Labor has made much political capital with their loud opposition to the proposed increases; the notion of $100,000 degrees and “American-style” tuition models are incredibly unpopular with the electorate. No surprises here: the changing demands of the economy have encouraged more students into universities than at any time in Australian history. In the period between 2009 and 2013, the student population here increased by 27%. Writing for Guardian Australia, Bill Shorten made the point that:

By 2020, two out of every three jobs created in Australia will require a diploma or higher.

It’s this admission that exposes mythologies within Labor’s own current higher education policy, specifically that of the Hecs system introduced by Labor in 1989. Back then, Labor sold Hecs to the electorate as a redress of “middle-class welfare”; the argument went that the taxes of blue-collar workers shouldn’t be subsidising the professional training of an incipient managerial class. But rather than tax the industries that were demanding a bigger managerial workforce, Labor dovetailed old class resentments into modern neoliberal rhetoric and decided that education was a commodity consumed by individuals. It priced it to them accordingly. While Labor currently posits itself as the saviour of “accessible” education, it must be acknowledged that it is their Hecs scheme that serves as the template for Pyne’s present policy.
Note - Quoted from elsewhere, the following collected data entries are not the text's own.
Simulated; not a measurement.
{"formula": "Rh2AuIn4", "space_group": "R-3m", "property": "plasma frequency and Fermi velocity", "method": {"name": "r²SCAN", "program": "The DFT code and BoltzTraP2 26.3.1", "known_error": "In our tests on 28 metals, its plasma frequencies missed the measured ones by 13% in the median and were mostly too high, most of all in the magnets Fe and FeSn, at 1.7 and 2.6 times the measured."}, "notes": ["BoltzTraP2 interpolated the bands from 438 irreducible k-points. The sums over the Fermi surface are at 300 K, without spin–orbit coupling. The plasma frequency is Drude's, unscreened. All electrons are taken to have one mean free path λ, which isn't calculated. Correlations that make electrons heavier are left out."], "values": {"plasma_frequency_eV": 5.01, "rms_fermi_velocity_1e5_m_per_s": 7.09, "resistivity_times_mean_free_path_1e-16_ohm_m2": 14.6, "lowest_plasma_frequency_eV": 4.14, "highest_plasma_frequency_eV": 5.39, "resistivity_times_mean_free_path_along_best_axis_1e-16_ohm_m2": 13.0, "resistivity_times_mean_free_path_along_worst_axis_1e-16_ohm_m2": 19.4}, "structure": {"cell": {"a": 4.194, "c": 28.955}, "sites": [["Rh", "6c", 0, 0, 0.0967], ["Au", "3a", 0, 0, 0], ["In", "6c", 0, 0, 0.196], ["In", "6c", 0, 0, 0.3877]], "relaxed_in": "r²SCAN", "starting_structure": "a calculated one from the Alexandria database"}, "ground_state": {"method": "r²SCAN", "program": "dft", "energy_above_hull_meV_per_atom": 110, "magnetic_order": "none"}, "notes_on_the_results": {"notes": ["The plasma frequency is 5.39 eV in the ab plane and 4.14 along c, with a root mean square of 5.01. On their own k-mesh, these sums have 0.40 states per eV and atom at the Fermi level.", "The resistivity times λ is 13.0 × 10⁻¹⁶ Ω m² in the ab plane and 19.4 along c, with a harmonic mean of 14.6."]}, "run_times": {"this_property": ["r²SCAN single point with band energies, 2 runs (7 atoms, 392 k-points): 25 s (bands at 66 k-points) and 28 s (bands at 169 k-points) on 4 vCPUs (Intel Xeon).", "r²SCAN single point with band energies, 3 runs (7 atoms, 392 k-points): from 10 s to 20 s (both of those: bands at 320 k-points) on 16 vCPUs, summing to 46 s.", "BoltzTraP2, band interpolation and Boltzmann transport, 3 runs (7 atoms, 6 bands): from 11 s (66 irreducible k-points) to 12 s (169 irreducible k-points) on 4 vCPUs (AMD EPYC), summing to 34 s.", "Together these used 18 vCPU-minutes."]}}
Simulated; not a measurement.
{"formula": "Sc2Ni3Pt3", "space_group": "Pmmm", "property": "Bader charges", "method": {"name": "r²SCAN, with Bader's analysis of the density", "program": "our DFT code", "known_error": "In our tests on over 100 crystals, our DFT code's and VASP's mean charges of an element differed by 0.01 e in the median, and by about 0.3 e at most, in perchlorates, where our DFT code's match a calculation with all the electrons."}, "notes": ["Sites are numbered by element in the order of the structure's list, and are given only where an element's atoms differ by 0.05 e or more.", "A Bader charge is not an oxidation state: in a salt it's usually smaller, and in an alloy it also counts how the atoms share the space.", "Our own script averages the atoms' charges, and gives any maximum of the density on a bond between two like atoms of a non-metal or metalloid to those atoms.", "Electrons between the atoms, as in an electride, count as an atom's unless the density has a maximum there.", "The values leave out spin–orbit coupling.", "The remaining notes are on the crystal's structure and ground state.", "r²SCAN can give a metal moments that are too large, or that the real one lacks, and can choose the wrong order."], "values": {"mean_charges_e": {"Sc": 1.63, "Ni": -0.13, "Pt": -0.96}, "charges_of_unlike_sites_e": {"Ni1": -0.23, "Ni2": -0.07, "Pt1": -0.86, "Pt2": -1.19, "Pt3": -0.84}, "mean_basin_volumes_Å3": {"Sc": 9.2, "Ni": 12.7, "Pt": 19.2}}, "structure": {"cell": {"a": 3.869, "b": 3.881, "c": 7.576}, "sites": [["Sc", "2q", 0, 0, 0.2457], ["Ni", "1b", 0.5, 0, 0], ["Ni", "2t", 0.5, 0.5, 0.244], ["Pt", "1d", 0.5, 0, 0.5], ["Pt", "1e", 0, 0.5, 0], ["Pt", "1g", 0, 0.5, 0.5]], "relaxed_in": "r²SCAN", "starting_structure": "a calculated one from the Alexandria database"}, "ground_state": {"method": "r²SCAN", "program": "our DFT code", "energy_above_hull_meV_per_atom": 9, "magnetic_order": "ferromagnetic"}, "notes_on_the_results": {"notes": ["The remaining notes are on the crystal's structure and ground state.", "Another structure of this formula, one built by analogy with a form of Sc₂Rh₃Pt₃, in space group Pmmm too but with its atoms arranged differently, lies 6 meV per atom below the crystal."]}, "run_times": {"this_property": ["Our DFT code, r²SCAN single point with Bader charges (8 atoms, 800 k-points, spin-polarised): 41 s on 16 vCPUs (AMD EPYC)."]}}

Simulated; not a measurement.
{"formula": "CaRhSi", "space_group": "P2_1/c", "property": "plasma frequency and Fermi velocity", "method": {"name": "r²SCAN", "program": "The DFT code and BoltzTraP2 26.3.1", "known_error": "In our tests on 28 metals, its plasma frequencies missed the measured ones by 13% in the median and were mostly too high, most of all in the magnets Fe and FeSn, at 1.7 and 2.6 times the measured."}, "notes": ["BoltzTraP2 interpolated the bands from 1854 irreducible k-points. The sums over the Fermi surface are at 300 K, without spin–orbit coupling. The plasma frequency is Drude's, unscreened. All electrons are taken to have one mean free path λ, which isn't calculated. Correlations that make electrons heavier are left out."], "caution": "The crystal's structure or ground state is in some doubt; see the notes after the results.", "structure": {"cell": {"a": 5.827, "b": 5.694, "c": 7.593, "beta": 114.38}, "sites": [["Ca", "4e", 0.2007, 0.1303, 0.3855], ["Rh", "4e", 0.3927, 0.6118, 0.3068], ["Si", "4e", 0.2378, 0.6269, 0.5437]], "relaxed_in": "r²SCAN", "starting_structure": "a calculated one from the Alexandria database"}, "values": {"plasma_frequency_eV": 2.52, "rms_fermi_velocity_1e5_m_per_s": 3.91, "resistivity_times_mean_free_path_1e-16_ohm_m2": 32.4, "lowest_plasma_frequency_eV": 1.77, "highest_plasma_frequency_eV": 2.91, "resistivity_times_mean_free_path_along_best_axis_1e-16_ohm_m2": 25.1, "resistivity_times_mean_free_path_along_worst_axis_1e-16_ohm_m2": 58.4}, "ground_state": {"method": "r²SCAN", "program": "dft", "energy_above_hull_meV_per_atom": 50, "magnetic_order": "none"}, "notes_on_the_results": {"notes": ["The plasma frequency is 2.91 eV along b, 2.72 at 14° from [10−1] and 1.77 at 2° from [101], with a root mean square of 2.52. On their own k-mesh, these sums have 0.30 states per eV and atom at the Fermi level.", "The resistivity times λ is 25.1 × 10⁻¹⁶ Ω m² along b, 28.1 at 17° from [10−1] and 58.4 along [101], with a harmonic mean of 32.4.", "The remaining notes are on the crystal's structure and ground state.", "Another structure of this formula, one built by analogy with a form of CaCoSi, in space group P4/nmm, lies 38 meV per atom below the crystal."]}, "run_times": {"this_property": ["r²SCAN single point with band energies, 8 runs (12 atoms, 210 k-points): from 21 s (bands at 104 k-points) to 48 s (bands at 927 k-points) on 16 vCPUs (Intel Xeon), summing to 4.1 min.", "BoltzTraP2, band interpolation and Boltzmann transport, 4 runs (12 atoms, 5 bands): from 3 s (104 irreducible k-points) to 11 s (1,854 irreducible k-points) on 4 vCPUs (Intel Xeon), summing to 20 s.", "Together these used 67 vCPU-minutes."]}}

Never acknowledged by the defenders of Hecs is that it is a system of unfair taxation. For all the old rhetoric about “middle-class welfare” and personal advantage, Hecs is imposed without means-testing: those on lower paid jobs accrue a higher percentage of debt to income than the wealthy who hold the exact same qualification. Stalling the repayment of the debt until graduates reach an income threshold just means that those on smaller incomes bear the same debt burden for a longer time. Not only does this disproportionately punish those who use their qualifications for lower-paying jobs serving the community rather than higher-paid ones in the corporate sector, but it also further compounds disadvantage of women already earning less than identically-trained male colleagues due to the gender paygap.

And yet Labor have been vocal in their criticism of debt burdens. They’ve also acknowledged the fact that poorer communities are more financially risk-averse and therefore more unlikely to take up university places attached to debt. They should know this argument well; the same criticism was applied to Hecs in 1989. If Labor is serious about the equitable and accessible education system they talk about, the onus is to provide a discernible alternative to what presently amounts only to a disagreement on pricing.
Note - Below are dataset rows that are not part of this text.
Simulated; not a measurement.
{"formula": "Ag6TcF12", "space_group": "R-3", "property": "magnetic ground state among collinear orders", "method": {"name": "r²SCAN", "program": "dft", "known_error": "On oxides and halides that come out as metals without a U in our tests, it told rightly whether a magnet has a net moment or is an antiferromagnet in 25 of 44, and gave moments to 32 of 38 that have no magnetic order. Its competing phases and elements may have used any of our builds. Put on one zero, their energies agreed within 0.13 meV per atom in nine of ten, but about one magnetic run in fifty ended in another state."}, "notes": ["The moments are spins alone, and a site's is that within a sphere whose radius is about 0.4 of its atom's shortest bond. That holds only a third to three quarters of a 4d or 5d ion's spin.", "A label such as F1 counts that element's sites, in the structure's order.", "The polarisation is averaged over about 0.1 eV.", "Without a U, r²SCAN can turn an insulating oxide or halide with moments into a metal.", "r²SCAN can give a metal moments that are too large, or that the real one lacks, and can choose the wrong order."], "caution": "Some of these results are doubtful; see the notes after them.", "values": {"magnetic_order": "ferromagnetic", "kind_of_order_is_decided_in_this_method": true, "net_moment_μB_per_formula_unit": 1.0, "magnetisation_T": 0.041, "site_moments_μB": {"Ag": -0.2, "Tc": 1.66, "F1": -0.08, "F2": 0.05}, "spin_polarisation_at_fermi_level_percent": 100, "whole_band_gap_of_the_insulating_spin_eV": 2.27, "list_of_orders": [{"order": "parallel spins", "energy_meV_per_magnetic_atom": 0}, {"order": "spins opposed in all of the Tc–Tc pairs at 6.66 Å", "energy_meV_per_magnetic_atom": 60}, {"order": "spins opposed in half of the Tc–Tc pairs at 6.66 Å", "energy_meV_per_magnetic_atom": 90}, {"order": "spins opposed in 1/3 of the Tc–Tc pairs at 6.66 Å", "energy_meV_per_magnetic_atom": 139}]}, "structure": {"cell": {"a": 10.083, "c": 9.726}, "sites": [["Ag", "18f", 0.0378, 0.248, 0.6474], ["Tc", "3a", 0, 0, 0], ["F", "18f", 0.0184, 0.2289, 0.396], ["F", "18f", 0.0575, 0.181, 0.8901]], "relaxed_in": "r²SCAN", "starting_structure": "a calculated one from the Alexandria database"}, "ground_state": {"method": "r²SCAN", "program": "dft", "energy_above_hull_meV_per_atom": 0}, "notes_on_the_results": {"notes": ["By their coarse meshes of k-points, the list's energies can be several meV off.", "This is the lowest state found from 15 collinear starts. The list's distances and energies, per Tc, are from rougher runs with fewer k-points, on the structure relaxed from parallel spins. With the two compared states relaxed and with the full k-points, the best other state lies 54 meV per Tc higher. The list leaves out further states, from +103 up.", "The ground state's Fermi level lies about 0.3 eV below a gap of about 1.7 eV, with 2 holes between them for every 19 atoms. It is a half-metal, with its gap in the minority spin."]}}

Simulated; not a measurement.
{"formula": "Au2ZnSn2", "space_group": "P2_1/m", "property": "Mössbauer parameters", "of": {"nucleus": "119Sn"}, "method": {"name": "r²SCAN", "program": "dft", "known_error": "In our tests its isomer shifts missed 27 measured ones by 0.12 mm/s on average, and its splittings were typically a quarter off, and too large for tin(II)."}, "notes": ["The parameters are for atoms at rest. Velocities are for the γ ray of 23.87 keV. The splitting has the sign of eQVzz, for the excited level's tabulated quadrupole moment Q of −132 mb (Stone, IAEA, INDC(NDS)-0833, 2021). A site's number counts its element's sites in the structure's order.", "The isomer shift is against CaSnO₃ or SnO₂, from the density at the nucleus by a straight line that is fitted to the measured shifts of 27 sites. How well it ranks similar crystals hasn't been tested.", "Spin–orbit coupling is left out, which can move the gradients at and beside Au and Sn. In our tests it moved some heavy elements' by next to nothing, and Bi's in Bi₂Se₃ by over half."], "structure": {"cell": {"a": 5.831, "b": 4.111, "c": 8.783, "beta": 92.19}, "sites": [["Au", "2e", 0.0647, 0.25, 0.2323], ["Au", "2e", 0.2831, 0.25, 0.6622], ["Zn", "2e", 0.0876, 0.25, 0.9311], ["Sn", "2e", 0.5222, 0.25, 0.1428], ["Sn", "2e", 0.7437, 0.25, 0.57]], "relaxed_in": "r²SCAN", "starting_structure": "a calculated one from the Alexandria database"}, "values": {"sites": {"Sn1": {"isomer_shift_mm_per_s": 2.56, "quadrupole_splitting_mm_per_s": 0.12, "Vzz_1e21_V_per_m2": -1.44, "asymmetry": 0.33, "Vzz_axis": "at 88° to its shortest bond (to Au)"}, "Sn2": {"isomer_shift_mm_per_s": 2.52, "quadrupole_splitting_mm_per_s": -0.5, "Vzz_1e21_V_per_m2": 5.85, "asymmetry": 0.49, "Vzz_axis": "at 21° to its shortest bond (to Au)"}}, "mean_isomer_shift_mm_per_s": 2.54}, "ground_state": {"method": "r²SCAN", "program": "dft", "energy_above_hull_meV_per_atom": 80, "magnetic_order": "none"}, "notes_on_the_results": {"notes": ["At Sn1, a coarser mesh of k-points changes the quadrupole splitting by 0.01 mm/s.", "By Löwdin's projections, Sn1's valence shell holds 1.72 s and 2.73 p electrons, of which the p orbital along the axis of Vzz holds 0.89 electrons, and the two across it 0.92 each on average; Sn2's valence shell holds 1.75 s and 2.67 p electrons, of which the p orbital along the axis of Vzz holds 0.83 electrons, and the two across it 0.92 each on average. These counts move charge from anions to cations, so they compare only between sites with like neighbours, and to about 0.03 electron. In our tests an imbalance of under 0.2 electron followed the gradient poorly. In a few test crystals an s electron was worth about +3.6 mm/s of shift, and a p electron −0.4."]}, "run_times": {"this_property": ["r²SCAN single point with electric field gradients, 2 runs (10 atoms): 22 s (880 k-points) and 47 s (1,960 k-points) on 16 vCPUs (AMD EPYC).", "r²SCAN single point (10 atoms, 384 k-points): 17 s on 16 vCPUs (AMD EPYC).", "Together these used 23 vCPU-minutes."]}}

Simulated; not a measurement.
{"formula": "LiCeBiS4", "space_group": "Imma", "property": "band gap", "method": {"name": "HSE06, without phonons or spin–orbit coupling, but for the values that name the coupling", "program": "dft", "known_error": "In our three tests on gaps that end in an empty f level, HSE06 without spin–orbit coupling lay 0 to 1.1 eV above the measured optical gap."}, "notes": ["The change that spin–orbit coupling makes to the gap is from HSE06 made self-consistent with it.", "Coordinates of k are in the reciprocal axes of the conventional cell.", "The remaining notes are on the crystal's structure and ground state.", "r²SCAN leaves the 4f electron of trivalent Ce at the Fermi level, which can make an insulator a metal. A partly filled 4f shell has several states in r²SCAN, and a calculation can end in one that is up to 0.1 eV per atom above the lowest."], "caution": "The crystal's structure or ground state is in some doubt; see the notes after the results.", "structure": {"cell": {"a": 7.891, "b": 8.119, "c": 11.293}, "sites": [["Li", "4e", 0, 0.25, 0.6276], ["Ce", "4a", 0, 0, 0], ["Bi", "4c", 0.25, 0.25, 0.25], ["S", "8h", 0, 0.0047, 0.2394], ["S", "8i", 0.2339, 0.25, 0.002]], "relaxed_in": "r²SCAN+rVV10", "starting_structure": "a calculated one from the Alexandria database"}, "values": {"band_gap_eV": 1.63, "gap_type": "indirect, but nearly direct", "valence_top_at": "zone-boundary point k = (0, 0, 1)", "conduction_bottom_at": "zone-boundary point k = (0.5, 0, 0.5)", "least_direct_gap_eV": 1.65, "least_direct_gap_at": "zone-boundary point k = (0, 0, 1)", "band_gap_with_spin_orbit_eV": 1.48, "gap_type_with_spin_orbit": "direct, or nearly so", "least_direct_gap_with_spin_orbit_eV": 1.48}, "ground_state": {"method": "r²SCAN+rVV10", "program": "dft", "energy_above_hull_meV_per_atom": 59, "band_gap_eV": 0.88, "band_gap_with_spin_orbit_eV": 0.75, "magnetic_order": "none"}, "notes_on_the_results": {"notes": ["The coupling changes the ground state's gap by at most a third, and on average narrows its direct gaps by under a third of the least one, so the bands are taken not to be inverted by it.", "The remaining notes are on the crystal's structure and ground state.", "Its Ce comes out tetravalent, with no moment, which is doubtful in a compound without N, O, F or Cl: in our tests Ce was trivalent in all 30 such compounds that had a gap and a measured structure, though most of their formulas ask for that. So the real crystal, if it exists, may have moments on Ce, and then a narrower gap or none, whatever the method's usual error."]}, "run_times": {"this_property": ["HSE06 single point with band energies, 3 runs (14 atoms): from 1.9 min (16 k-points, bands at 5 k-points) to 5.5 min (48 k-points, bands at 5 k-points) on 16 vCPUs (Intel Xeon), summing to 9.8 min.", "HSE06+SOC single point with band energies (14 atoms, 3×3×3 k-mesh, bands at 2 k-points): 7.5 min on 32 vCPUs (Intel Xeon).", "Together these used 6.6 vCPU-hours."]}}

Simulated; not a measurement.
{"formula": "BaMg4", "space_group": "I4/mmm", "property": "plasma frequency and Fermi velocity", "method": {"name": "r²SCAN", "program": "The DFT code and BoltzTraP2 26.3.1", "known_error": "In our tests on 28 metals, its plasma frequencies missed the measured ones by 13% in the median and were mostly too high, most of all in the magnets Fe and FeSn, at 1.7 and 2.6 times the measured."}, "notes": ["BoltzTraP2 interpolated the bands from 351 irreducible k-points. The sums over the Fermi surface are at 300 K, without spin–orbit coupling. The plasma frequency is Drude's, unscreened. All electrons are taken to have one mean free path λ, which isn't calculated. Correlations that make electrons heavier are left out."], "values": {"plasma_frequency_eV": 4.22, "rms_fermi_velocity_1e5_m_per_s": 6.41, "resistivity_times_mean_free_path_1e-16_ohm_m2": 19.3, "lowest_plasma_frequency_eV": 3.99, "highest_plasma_frequency_eV": 4.33, "resistivity_times_mean_free_path_along_best_axis_1e-16_ohm_m2": 18.6, "resistivity_times_mean_free_path_along_worst_axis_1e-16_ohm_m2": 21.0}, "structure": {"cell": {"a": 7.34, "c": 5.574}, "sites": [["Ba", "2a", 0, 0, 0], ["Mg", "8j", 0.1973, 0.5, 0]], "relaxed_in": "r²SCAN", "starting_structure": "a calculated one from the Alexandria database"}, "ground_state": {"method": "r²SCAN", "program": "dft", "energy_above_hull_meV_per_atom": 82, "magnetic_order": "none"}, "notes_on_the_results": {"notes": ["The plasma frequency is 4.33 eV in the ab plane and 3.99 along c, with a root mean square of 4.22. On their own k-mesh, these sums have 0.50 states per eV and atom at the Fermi level.", "The resistivity times λ is 18.6 × 10⁻¹⁶ Ω m² in the ab plane and 21.0 along c, with a harmonic mean of 19.3."]}, "run_times": {"this_property": ["r²SCAN single point with band energies, 2 runs (5 atoms, 7×7×7 k-mesh): 10 s (bands at 60 k-points) and 10 s (bands at 138 k-points) on 4 vCPUs (AMD EPYC).", "r²SCAN single point with band energies, 3 runs (5 atoms, 7×7×7 k-mesh): from 7 s to 8 s (both of those: bands at 320 k-points) on 16 vCPUs (AMD EPYC), summing to 22 s.", "BoltzTraP2, band interpolation and Boltzmann transport, 3 runs (5 atoms, 4 bands): from 8 s (60 irreducible k-points) to 11 s (351 irreducible k-points) on 4 vCPUs (AMD EPYC), summing to 28 s.", "Together these used 9.1 vCPU-minutes."]}}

Shorten is willing to admit that it’s the job creators who are demanding graduates. He should be brave enough himself to demand that it’s these employers who should be absorbing the costs of education. If there’s “middle-class welfare” going on in this country, it’s unfairly demanded from students to subsidise what amounts to free training for corporations. An equitable education system would shift the Hecs mechanism to employers, paid by them per employee and administered by the tax office.

As a country where tax avoidance by our wealthiest individuals and corporations is costing us $8.4bn a year, businesses picking up the Hecs debts of employees is not only affordable but a just means of paying back a social and economic debt. Those still arguing that individuals who profit from their education should pay for it should be encouraging an end to the tax-cut culture and the maintenance of a progressive taxation system that takes the most from those who can most afford it to fund the things that the whole nation needs.

If it was time for free education under Gough Whitlam, the combination of industry pressure for graduates and the rejection of Pyne-style deregulation suggests it’s time to talk about a better and fairer restructuring of our system again now.

It’s not enough to have just Jacqui Lambie and the Greens defending free education as a plank of Australian egalitarianism. While Labor persists in defending the false premise of tuition fees and the unjust mechanism of the Hecs system, the inequity will continue and the threat of American-style deregulation will not go away.